Morning light. I miss having coffee here every morning with my best friend. Today marks one year since he came home from a Christian men’s retreat where he asked a question and got the answer he’d been waiting to hear. Some brand new friends told him him it would be worth it, so he came home and told me our marriage was over.
Of course it’s not as simple as that, and the journey was long to that point, but after all we’d worked through, it still came out of nowhere. We had hopes and dreams together that we had worked toward for 20 years. I thought we had enough love and friendship and commitment that we would be “together forever.” Today marks the day we began unraveling our cord of three strands.
One year is long and it is short. I don’t wish to go back and I’m glad I never have to relive a summer of keeping secrets in my own house, weeping in the shower, in the bed still next to him or fearing the impending exit of my life partner.
Technically all wasn’t final for 7 months but he was gone in 3.
I’ve learned a lot this year.
Divorce is stupid.
But I learned I’m strong enough to endure and thrive through my biggest fears. My faith stands because my God is faithful.

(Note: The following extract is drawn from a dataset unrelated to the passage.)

Calculated properties

crystal, system, method, remark, Em for migration 10 Å away from the lowest-energy site [eV]
interstitial Co in amorphous HfO2, "net charge 0, mean of the cells", DD-PBE0 on r2SCAN geometries, not checked against measurements; a learned potential made the glass; a lower path may be missing, 2.03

I cannot take credit for the joy that endures. It comes natural to my personality type. I am a relentless optimist and stubborn in hope. The Word has not only been planted in me to save me (James 1), but has taken root so that my views of the world and my God and myself are not swayed by pain or discomfort or the unfairness of life.

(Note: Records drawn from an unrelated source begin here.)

Simulation summary

With LAK, we obtain for KBiHf2S6 (space group P4/mmm) a hole effective mass (harmonic mean over directions) of 0.694 m0.
Calculations on the lead tin zirconium oxide Pb2SnZr3O9 (space group P-3m1, No. 164) with PBE yield a hole effective mass (harmonic mean over directions) of 0.503 m0.
With PBE, we obtain for the magnesium gallium oxide Mg4Ga2O7 (space group P6_3/mmc, No. 194) a hole effective mass (harmonic mean over directions) of 2.578 m0.
Calculations on HfSn2S5Se (space group P3m1, No. 156) with optB88-vdW yield a hole effective mass (harmonic mean over directions) of 0.544 m0.
Calculations on β-zirconium chloronitride (-4.5% biaxial strain in the (0001) plane) with r2SCAN yield a hole effective mass (harmonic mean over directions) of 0.779 m0.
With PBE, we obtain for the gallium aluminum phosphide GaAlP2 (space group P-4m2, No. 115) (-0.5% biaxial strain in the (001) plane) a hole effective mass (harmonic mean over directions) of 0.271 m0, an energy relative to the unstrained structure of 0.489 meV atom⁻¹ and a direction-averaged in-plane stress σip (positive for tension) of -0.676 GPa.
Calculations on Nb2O5 (space group P21/m) (+2.4% uniaxial strain along [100], other dimensions held) with optB88-vdW (remark: doubtful) yield a hole effective mass (harmonic mean over directions) of 2.393 m0.
With r²SCAN+rVV10, we obtain for tetragonal tungstia (space group P4/nmm, No. 129) (+2.25% uniaxial strain along [001], other dimensions held) (remark: doubtful) a hole effective mass (harmonic mean over directions) of 1.646 m0.
Calculations on InAl2F9 (space group P4/mmm) (at 6 GPa) with PBEsol yield a hole effective mass (harmonic mean over directions) of 2.698 m0.
With LDA, we obtain for GeSc2TiO6 (space group R3, No. 146) (-1% biaxial strain in the (0001) plane) (remark: doubtful) a hole effective mass (harmonic mean over directions) of 4.727 m0.
Calculations on In2GaBAs4 (space group I-4) with PBEsol yield a hole effective mass (harmonic mean over directions) of 0.082 m0.
Calculations on Al2AsP (space group P2_1/m, No. 11) (on the lattice of Ga2AsP) with PBE yield a hole effective mass (harmonic mean over directions) of 0.262 m0.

It’s been a year. And though we don’t share coffee daily, and there were weeks and months of tense communication, we’ve settled into a new normal of acceptance. We talked last night for an hour about my house projects and our kids. I’m getting my house painted and his work history includes painting and managing a paint store so I ran the bids by him and got his advice. He was helpful and I was happy to have his help.

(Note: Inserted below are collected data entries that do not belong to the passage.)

According to HSE06@PBE, GeN8Si4Sn (Pm) (+2.4% biaxial strain in the (001) plane) has a computed bandgap energy of 3.77 eV.
According to HSE06, AlAs2B (P-4m2) (remark: doubtful: the step to a band edge, which was taken from another method's bands, may not hold here) has a computed bandgap energy of 1.32 eV.
According to HSEsol, Ge2Sb2Se5 (Cm) has a computed bandgap energy of 0.28 eV.
According to HSEsol, ZrSe2 (P-3m1) (remark: doubtful: the step to a band edge, which was taken from another method's bands, may not hold here) has a computed bandgap energy of 0.57 eV. In experiments on it, the optical gap is 1.2 eV (nominal composition, actually Se-deficient, optical measurements).
According to PW91, wurtzite AlAs (P63mc) has a computed bandgap energy of 1.69 eV. Experiment gives AlAs (zincblende, F-43m) a band gap of 2.15 eV (300 K, indirect).
According to RPBE, Sn2GeSe3 (P-3m1) (+1.5% shear strain between [11-20] and [0001]) has a computed bandgap energy of 0.00 eV.
According to revPBE, BiPbSbSn (R3m) (on the lattice of PbSnAsBi) has a computed bandgap energy of 0.00 eV.
According to r2SCAN, intermetallic NbW2Mo3 (C2/m) (-1.6% biaxial strain in the (010) plane) has a computed bandgap energy of 0.00 eV.
At the r2SCAN level, the palladium thallium silicide PdTl2Si2 (P-3m1) shows a computed bandgap energy of 0.00 eV.
At the WC level, beta-Ge3N4 (P6_3/m) (+2.4% biaxial strain in the (0001) plane, other dimensions held) shows a computed bandgap energy of 1.22 eV.
According to PBE+D3(BJ), B3N4Sb (Imm2) (on the lattice of AlB3N4) has a computed bandgap energy of 0.00 eV.
According to PBE, GeScSiTa (Pmc2_1) has a computed bandgap energy of 0.00 eV.
At the r2SCAN+rVV10 level, PtS4Se2Sn2 (P-3m1) shows a computed bandgap energy of 0.58 eV.
According to HSE06@PBE, Ga3AlS6 (Cm) has a computed bandgap energy of 2.04 eV.
According to HSE06@PBE, the tin oxide Sn2O3 (P2_1/c) (on the lattice of Pb2O3) has a computed bandgap energy of 1.83 eV.
At the r2SCAN level, the tin platinum sulfide SnPtS4 (P3m1) (-2.4% uniaxial strain along [11-20], other dimensions held) shows a computed bandgap energy of 0.93 eV.
According to PBEsol, AlC4CrTi6 (P-6m2) (-0.5% biaxial strain in the (0001) plane) has a computed bandgap energy of 0.00 eV.
At the HSE06 level, GeMgN2 (P3m1) (+6.75% shear strain between [1-100] and [0001]) shows a computed bandgap energy of 1.41 eV. Experiment gives GeMgN2 (Pna21) a band gap of 4.28 eV (film, optical transmittance).
At the HSE06@PBE level, hexagonal La2O3 (P-3m1) (+2% uniaxial strain along [11-20]) shows a computed bandgap energy of 5.62 eV. Experimentally, unstrained La2O3 (P-3m1) has a band gap of 6.0 eV (approximate).
According to GW (G₀W₀@PBE), ordered GaP0.5As0.5 (Pmn2_1) (+1% biaxial strain in the (001) plane) has a computed bandgap energy of 1.73 eV. In experiments on unstrained GaP0.5As0.5 (alloy, F-43m), the band gap is 2.0 eV (300 K).
At the LDA level, Cd2O6SiZr (Fm-3m) (on the lattice of Cd2TiSiO6) shows a computed bandgap energy of 0.17 eV.
At the GW (G₀W₀@PBE) level, the titanium oxide TiO2 (P6_222) shows a computed bandgap energy of 5.61 eV. Measurements on TiO2 (anatase, I41/amd) find a band gap of 3.2 eV (bulk).
According to PBE, CsMn2P2 (I4/mmm) (-0.75% biaxial strain in the (110) plane) has a computed bandgap energy of 0.00 eV.
At the PBE0@PBE level, ordered Ge0.25Si0.75 (P3m1) shows a computed bandgap energy of 1.39 eV.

We may be divorced and our lives disconnected in a growing number of ways, but I suppose it is true in some sense that we will always be linked “together forever”. Divorce does not erase history or memories and our kids are the tie that keep us connected.
The next step in my house painting project includes choosing a paint color. I lay the color fan out on the coffee table in the light and think about what a fresh coat of color will do to my home. The home I am making my own day by day and repair project by project. I take care of myself while I take care of my home.
The light changes as the sun rises, my mocha mug is empty, and a new day has begun.